### TASK TO COMPLETE
In the records below, the line with "r2SCAN+rVV10 | 19.8 | - |" opens the range and the line with "meta-GGA | 30.2 | - |" closes it; print that range exactly and nothing else.

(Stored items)
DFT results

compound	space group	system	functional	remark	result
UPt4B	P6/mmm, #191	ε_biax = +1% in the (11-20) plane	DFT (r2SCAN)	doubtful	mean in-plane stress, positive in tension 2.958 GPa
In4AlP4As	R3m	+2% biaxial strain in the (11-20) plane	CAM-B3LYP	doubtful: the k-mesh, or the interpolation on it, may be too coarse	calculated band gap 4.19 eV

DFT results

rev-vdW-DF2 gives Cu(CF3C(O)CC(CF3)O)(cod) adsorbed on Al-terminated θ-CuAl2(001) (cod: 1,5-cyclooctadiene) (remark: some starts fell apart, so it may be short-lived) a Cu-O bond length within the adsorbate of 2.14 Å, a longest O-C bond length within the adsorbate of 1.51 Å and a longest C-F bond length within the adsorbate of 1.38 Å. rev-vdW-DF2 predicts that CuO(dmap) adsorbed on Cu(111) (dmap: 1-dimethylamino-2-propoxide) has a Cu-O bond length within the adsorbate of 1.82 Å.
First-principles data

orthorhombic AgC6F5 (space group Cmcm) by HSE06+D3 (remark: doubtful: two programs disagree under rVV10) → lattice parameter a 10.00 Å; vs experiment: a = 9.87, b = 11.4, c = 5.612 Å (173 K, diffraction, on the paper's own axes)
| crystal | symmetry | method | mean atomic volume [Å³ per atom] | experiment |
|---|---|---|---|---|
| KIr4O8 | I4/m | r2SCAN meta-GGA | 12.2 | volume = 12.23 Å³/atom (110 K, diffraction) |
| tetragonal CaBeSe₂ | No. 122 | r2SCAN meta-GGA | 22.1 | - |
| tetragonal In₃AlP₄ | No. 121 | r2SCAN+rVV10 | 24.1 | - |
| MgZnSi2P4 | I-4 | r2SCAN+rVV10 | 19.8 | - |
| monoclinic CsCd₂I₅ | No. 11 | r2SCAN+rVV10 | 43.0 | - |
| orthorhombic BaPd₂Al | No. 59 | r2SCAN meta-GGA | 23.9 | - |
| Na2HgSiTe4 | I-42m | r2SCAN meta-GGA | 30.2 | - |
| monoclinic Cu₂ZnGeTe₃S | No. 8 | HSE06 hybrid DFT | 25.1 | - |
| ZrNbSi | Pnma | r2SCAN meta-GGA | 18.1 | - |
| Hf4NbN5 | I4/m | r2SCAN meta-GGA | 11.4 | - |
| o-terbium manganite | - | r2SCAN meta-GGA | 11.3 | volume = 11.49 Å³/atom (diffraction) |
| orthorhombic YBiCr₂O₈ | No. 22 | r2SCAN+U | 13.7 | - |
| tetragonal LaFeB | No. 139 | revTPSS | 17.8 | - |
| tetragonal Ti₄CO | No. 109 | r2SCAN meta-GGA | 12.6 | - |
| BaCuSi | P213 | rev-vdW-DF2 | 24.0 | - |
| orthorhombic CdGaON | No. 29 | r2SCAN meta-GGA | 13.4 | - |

### REPLY TO THE TASK
| MgZnSi2P4 | I-4 | r2SCAN+rVV10 | 19.8 | - |
| monoclinic CsCd₂I₅ | No. 11 | r2SCAN+rVV10 | 43.0 | - |
| orthorhombic BaPd₂Al | No. 59 | r2SCAN meta-GGA | 23.9 | - |
| Na2HgSiTe4 | I-42m | r2SCAN meta-GGA | 30.2 | - |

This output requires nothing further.